* [TASK TO CARRY OUT]: Return only the lines running from the first line of the listing through the one with "10.95 Å³/atom (diffraction) |", unchanged.

--- START ---

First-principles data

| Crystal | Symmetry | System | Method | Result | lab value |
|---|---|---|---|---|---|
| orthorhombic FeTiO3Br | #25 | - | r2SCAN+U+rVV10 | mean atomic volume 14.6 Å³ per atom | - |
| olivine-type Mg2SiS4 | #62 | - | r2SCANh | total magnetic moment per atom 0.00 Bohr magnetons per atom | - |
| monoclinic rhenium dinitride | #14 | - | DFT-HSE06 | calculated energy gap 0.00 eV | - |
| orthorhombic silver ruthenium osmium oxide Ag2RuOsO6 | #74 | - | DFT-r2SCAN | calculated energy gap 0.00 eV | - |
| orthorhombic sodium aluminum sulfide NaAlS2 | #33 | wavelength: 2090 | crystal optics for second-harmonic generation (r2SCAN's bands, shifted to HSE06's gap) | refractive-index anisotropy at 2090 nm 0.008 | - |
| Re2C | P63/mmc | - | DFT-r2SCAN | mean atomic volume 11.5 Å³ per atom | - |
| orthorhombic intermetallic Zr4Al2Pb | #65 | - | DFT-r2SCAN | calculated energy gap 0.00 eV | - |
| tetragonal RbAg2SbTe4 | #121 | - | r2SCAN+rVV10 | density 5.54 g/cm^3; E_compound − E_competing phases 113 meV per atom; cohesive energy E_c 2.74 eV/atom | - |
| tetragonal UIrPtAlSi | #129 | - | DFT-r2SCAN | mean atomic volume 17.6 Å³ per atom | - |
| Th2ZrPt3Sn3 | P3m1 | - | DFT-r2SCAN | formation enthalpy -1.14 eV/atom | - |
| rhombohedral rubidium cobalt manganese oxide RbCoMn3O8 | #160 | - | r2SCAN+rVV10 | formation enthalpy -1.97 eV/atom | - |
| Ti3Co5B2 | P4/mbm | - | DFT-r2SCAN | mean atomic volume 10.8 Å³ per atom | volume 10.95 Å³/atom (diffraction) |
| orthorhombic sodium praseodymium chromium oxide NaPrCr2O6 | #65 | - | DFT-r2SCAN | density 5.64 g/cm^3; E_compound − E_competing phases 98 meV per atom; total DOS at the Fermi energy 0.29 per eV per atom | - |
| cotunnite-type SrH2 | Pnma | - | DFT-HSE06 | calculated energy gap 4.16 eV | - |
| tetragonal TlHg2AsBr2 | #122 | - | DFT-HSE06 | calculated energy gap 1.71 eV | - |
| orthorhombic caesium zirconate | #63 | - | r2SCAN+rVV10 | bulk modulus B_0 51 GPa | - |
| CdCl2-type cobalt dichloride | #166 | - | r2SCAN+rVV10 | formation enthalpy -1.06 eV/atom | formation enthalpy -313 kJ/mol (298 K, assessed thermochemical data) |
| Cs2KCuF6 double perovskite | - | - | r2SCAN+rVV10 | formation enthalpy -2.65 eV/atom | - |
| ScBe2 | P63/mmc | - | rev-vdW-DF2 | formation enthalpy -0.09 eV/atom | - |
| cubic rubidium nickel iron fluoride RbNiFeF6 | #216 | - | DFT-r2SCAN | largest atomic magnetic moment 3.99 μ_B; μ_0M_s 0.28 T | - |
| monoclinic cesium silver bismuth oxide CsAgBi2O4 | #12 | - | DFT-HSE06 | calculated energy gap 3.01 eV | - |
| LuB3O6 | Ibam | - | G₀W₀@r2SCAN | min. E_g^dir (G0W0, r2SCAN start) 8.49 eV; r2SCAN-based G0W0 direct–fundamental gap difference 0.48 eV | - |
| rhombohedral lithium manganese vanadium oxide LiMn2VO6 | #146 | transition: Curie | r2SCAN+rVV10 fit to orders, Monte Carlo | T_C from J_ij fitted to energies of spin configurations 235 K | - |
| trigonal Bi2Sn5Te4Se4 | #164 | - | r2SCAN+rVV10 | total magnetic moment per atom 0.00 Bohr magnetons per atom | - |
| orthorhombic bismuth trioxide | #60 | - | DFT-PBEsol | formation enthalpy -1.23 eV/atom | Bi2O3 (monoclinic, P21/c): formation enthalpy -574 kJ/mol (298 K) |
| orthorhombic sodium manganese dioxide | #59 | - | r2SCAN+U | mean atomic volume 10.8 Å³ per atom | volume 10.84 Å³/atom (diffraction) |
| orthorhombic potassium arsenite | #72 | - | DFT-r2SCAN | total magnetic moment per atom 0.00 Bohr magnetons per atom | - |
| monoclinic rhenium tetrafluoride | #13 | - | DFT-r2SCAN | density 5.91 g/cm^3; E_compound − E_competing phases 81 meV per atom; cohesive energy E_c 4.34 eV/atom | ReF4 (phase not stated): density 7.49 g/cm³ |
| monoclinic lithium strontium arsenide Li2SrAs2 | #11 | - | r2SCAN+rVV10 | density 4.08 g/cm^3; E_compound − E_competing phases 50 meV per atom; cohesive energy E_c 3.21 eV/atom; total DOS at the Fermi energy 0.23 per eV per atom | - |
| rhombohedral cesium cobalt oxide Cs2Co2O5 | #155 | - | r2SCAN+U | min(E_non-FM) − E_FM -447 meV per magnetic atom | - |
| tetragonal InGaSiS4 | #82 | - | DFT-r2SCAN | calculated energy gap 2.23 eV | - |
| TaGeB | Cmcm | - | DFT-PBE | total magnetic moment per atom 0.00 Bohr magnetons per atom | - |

--- END ---

* [SOLUTION FOR THIS EXERCISE]:
First-principles data

| Crystal | Symmetry | System | Method | Result | lab value |
|---|---|---|---|---|---|
| orthorhombic FeTiO3Br | #25 | - | r2SCAN+U+rVV10 | mean atomic volume 14.6 Å³ per atom | - |
| olivine-type Mg2SiS4 | #62 | - | r2SCANh | total magnetic moment per atom 0.00 Bohr magnetons per atom | - |
| monoclinic rhenium dinitride | #14 | - | DFT-HSE06 | calculated energy gap 0.00 eV | - |
| orthorhombic silver ruthenium osmium oxide Ag2RuOsO6 | #74 | - | DFT-r2SCAN | calculated energy gap 0.00 eV | - |
| orthorhombic sodium aluminum sulfide NaAlS2 | #33 | wavelength: 2090 | crystal optics for second-harmonic generation (r2SCAN's bands, shifted to HSE06's gap) | refractive-index anisotropy at 2090 nm 0.008 | - |
| Re2C | P63/mmc | - | DFT-r2SCAN | mean atomic volume 11.5 Å³ per atom | - |
| orthorhombic intermetallic Zr4Al2Pb | #65 | - | DFT-r2SCAN | calculated energy gap 0.00 eV | - |
| tetragonal RbAg2SbTe4 | #121 | - | r2SCAN+rVV10 | density 5.54 g/cm^3; E_compound − E_competing phases 113 meV per atom; cohesive energy E_c 2.74 eV/atom | - |
| tetragonal UIrPtAlSi | #129 | - | DFT-r2SCAN | mean atomic volume 17.6 Å³ per atom | - |
| Th2ZrPt3Sn3 | P3m1 | - | DFT-r2SCAN | formation enthalpy -1.14 eV/atom | - |
| rhombohedral rubidium cobalt manganese oxide RbCoMn3O8 | #160 | - | r2SCAN+rVV10 | formation enthalpy -1.97 eV/atom | - |
| Ti3Co5B2 | P4/mbm | - | DFT-r2SCAN | mean atomic volume 10.8 Å³ per atom | volume 10.95 Å³/atom (diffraction) |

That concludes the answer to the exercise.